Main-Drag-4975@reddit

The humans are the pets

[-]

SittingWave@reddit

The pets are your humans in the loop — ops teams.

executives consider them as cattle.

[-]

SilverTroop@reddit

But the reason why we have k8s is that manually shuffling containers around is tedious, repetitive and error prone. My feeling is that the same would apply to cluster management at the level you suggest.

[-]

Main-Drag-4975@reddit

Sounds like you’ve chosen the production Kubernetes cluster as your waterline in the sand below which you will not practice multiple redundancy or automated provisioning.

The large companies that build Kubernetes do not operate this way. Hopefully you can find a RedHat-style vendor to charge you for a Kubernetes distribution with longer paid support windows for their releases.

[-]

orthoxerox@reddit

Hopefully you can find a RedHat-style vendor to charge you for a Kubernetes distribution with longer paid support windows for their releases.

Why go for RedHat-style if you can just pay RedHat for that?

[-]

SilverTroop@reddit

We have (regularly tested) disaster recovery procedures where we create a cluster from scratch. We just don’t treat it as cattle in the sense that we refine and estimate our work with the assumption that no time will be spent on cluster management. I think this works well and strikes a good balance for our system, but I can imagine how it could become difficult to manage on a larger scale

[-]

WhoLetThatSinkIn@reddit

Why would it be difficult at a larger scale? Seems like it would be easier when setup with some best practice in mind.

How much human intervention is involved in "creating a cluster from scratch"? If it's more than defining the type of cluster - if you have multiple - and which level environment it should be provisioned in, then you're probably doing too much manual work.

We're in the process of migrating away from eksctl to pulumi so there are bits and pieces all over, but it's all pipelined after the initial variables are set. We have a hard rule that everything we codify must be idempotent, so that makes life much much easier.
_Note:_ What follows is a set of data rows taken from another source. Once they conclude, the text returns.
1. CuBiSe2 (Pnma, No. 62): DFT-PBEsol energy of formation -0.24 eV per atom [experiment: CuBiSe2 (phase not stated): formation enthalpy -105.9 kJ/mol (298 K, EMF)]
2. IrNi2CuAl4 (Pmm2, No. 25): SevenNet-0 (machine-learned potential) (remark: doubtful: it relaxed to a cell whose proportions differ from the given one's by over 8%) energy of formation -0.65 eV per atom
3. ScRuNiSi2 (I-4m2, No. 119): DFT (LDA) (remark: doubtful: it includes the strain energy of another functional's geometry) energy of formation -0.83 eV per atom
4. La2GdAl3F18 (Immm, No. 71): DFT-r2SCAN energy of formation -4.09 eV per atom
5. YPt2Al (R-3m, No. 166): MS-PBEl (remark: doubtful: it includes the strain energy of another functional's geometry) energy of formation -1.16 eV per atom
6. Sr6Ga5N (R-3c, No. 167): optB86b-vdW (remark: doubtful: it includes the strain energy of another functional's geometry) energy of formation -0.57 eV per atom
7. Cu8Al (I4/mmm): r²SCAN-L (remark: doubtful: it includes the strain energy of another functional's geometry) energy of formation -0.08 eV per atom
8. Ti6Fe2CoIr3 (I4mm, No. 107): PET-OMat-S (machine-learned potential) energy of formation -0.64 eV per atom
9. Mn3Co2Ge3 (P63/mcm, No. 193): MACE-MPA-0 (machine-learned potential) energy of formation -0.18 eV per atom
10. Ta3Nb3Pt2 (R32, No. 155): DFT-HSE06 (remark: doubtful: it includes the strain energy of another functional's geometry) energy of formation -0.51 eV per atom
11. Mo5Cr4 (I4/mmm, No. 139): DFT-PBEsol energy of formation 0.10 eV per atom
12. BaAuAgGe2 (I-4m2): DFT-r2SCAN energy of formation -0.45 eV per atom
13. Nb8Ta3AlMo4 (Pm-3m, No. 221): DFT-r2SCAN energy of formation -0.09 eV per atom
14. VW7Mo4Pd4 (I4mm, No. 107): DFT-r2SCAN energy of formation 0.05 eV per atom
15. IrRuNi6Ge2Si6 (R3, No. 146): DFT-r2SCAN energy of formation -0.39 eV per atom
16. Ba2Ge6Te7Se (Cm, No. 8): PET-OMat-S (machine-learned potential) energy of formation -0.48 eV per atom
17. Sc2Ti2Ge2N (I4/mmm, No. 139): DFT-r2SCAN energy of formation -1.20 eV per atom
18. NiAuSn4 (P21/c, No. 14): DFT-HSE06 (remark: doubtful: it includes the strain energy of another functional's geometry) energy of formation -0.07 eV per atom
19. ZrCoNi5Si6 (Cmm2, No. 35): LAK (remark: doubtful: it includes the strain energy of another functional's geometry) energy of formation -0.38 eV per atom
20. Pt5NiCu4 (P4/mmm): MACE-MPA-0 (machine-learned potential) energy of formation -0.13 eV per atom
21. ScAlO3 perovskite: DFT-HSE06 energy of formation -3.43 eV per atom
22. Ba4Cu3 (C2/m, No. 12): PBEsol+D3(BJ) (remark: doubtful: it includes the strain energy of another functional's geometry) energy of formation 0.19 eV per atom
23. MoIr2 (Cmcm, No. 63): MS-B86bl (remark: doubtful: it includes the strain energy of another functional's geometry) energy of formation -0.35 eV per atom
24. Mg2ZnN2 (C2/m, No. 12): r²SCAN+D3(BJ)-ATM energy of formation -0.63 eV per atom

Pass variables into an AzDO pipeline that:
executes a series of bash scripts and python files:
1. create a new branch in our K8s GitOps repo (branch is derived from the cluster's id)
2. reach out to grafana cloud api to create a new api token and generate the values.env.yaml which will be held as an artifact, and store it in AWS Secrets Manager, we'll pull this and other secrets via external-secrets. (cluster variable is a guid and optional user-readable name because it helps to identify a cluster in every day communication)
3. uses a base scaffold folder to generate a series of folders for the new cluster's initial manifests (our stuff updating is handled in another pipeline, third party helm charts like cert-manager, external-dns, kong-ingress, grafana cloud, etc. are treated as immutable)
  
  This uses most of the variables, because we control vpc, subnets, k8s version, cluster resources, tags that eksctl applies, etc. all from the scaffolded folder. We're working on migrating this to pulumi, but eksctl handles quite a bit, especially when it comes to the more complex EKS plugins. 1. At this point we stand up only the base EKS cluster (we typically use a 3-node managed nodegroup for this part) and namespaces in a bash script, because we need the oidc provider and some of the ARNs for future steps 1. Use an API that wraps pulumi automation to generate all necessary IAM roles, policies, service accounts, etc. by passing in the cluster guid and type as a config variables to the appropriate environment's stack on the project (think terraform workspace if you're unfamiliar with pulumi). We use this same API to deprovision these resources when a cluster is destroyed.
This one is cool because it's just adding or subtracting from an array of objects [{ cluster: <guid>, type: <type>, kubernetesVersion: <version> }, ...] and we built custom ComponentResources to iterate over each resource we need to create. We lookup the cluster info, oidc provider, consume the type. So, every cluster gets unique policies, roles, policy attachments, etc. and splash damage by cross-cluster contamination is basically impossible. It's the solution that all of the other steps are headed towards. 1. back to bash, we apply appropriate tags from vpcs, subnets, etc. for Karpenter and AWS Load Balancer Controller based on the variables and cluster name. We also add tags for our Resource Management Groups, cost reporting, etc. as well. 1. a separate pulumi API adds ingress and egress rules to security groups 1. another pulumi API adds required transit gateway route table associations, etc. if we've created a new VPC for the cluster for some reason (usually capacity) 1. Back to the cluster! we deploy AWS VPC-CNI, AWS EBS and EFS CSI Drivers and storage classes, Karpenter and provisioners, AWS LBC, metrics-server, KEDA 1. deploy Kong x2 (our ingress controller of choice, one internal, one external), kuma (service mesh of choice), external-secrets (fetches a lot of credentials that our apps use, api keys, etc.) and redis. Also install all of our custom kong and kuma plugins 1. deploy external dns, cert manager and issuers

At this point we've got a fully functioning 'base workload' cluster that can generate routes, certificates, etc., the service mesh is connected to a global control plane cluster that operates separately (and is its own type), and we're ready to rollout all our goodies. 1. Install ArgoCD, Workloads and rollouts, generate a random password and store it away in AWS 1. Add the cluster to the appropriate agent pools and deployment environments in AzDO. We also add the cluster's info to a variable group that gets consumed by our services during builds and deploys, so that they know where to build and deploy. We use AzDO as the primary operator for our CI/CD. Been using it since before GHA came out and haven't had a compelling reason to migrate. 1. Now we're ready to install our stuff. 1. We configure our ArgoCD projects and deploy two "app of apps": one that is all of the above (we call it backbone) and the other that is every single one of our workloads that will run on this cluster type (we call it apps. Yes, we're great with names). At this point these are all targeting the new branch we've created, as well as their sub-apps. 1. Sync'em boys!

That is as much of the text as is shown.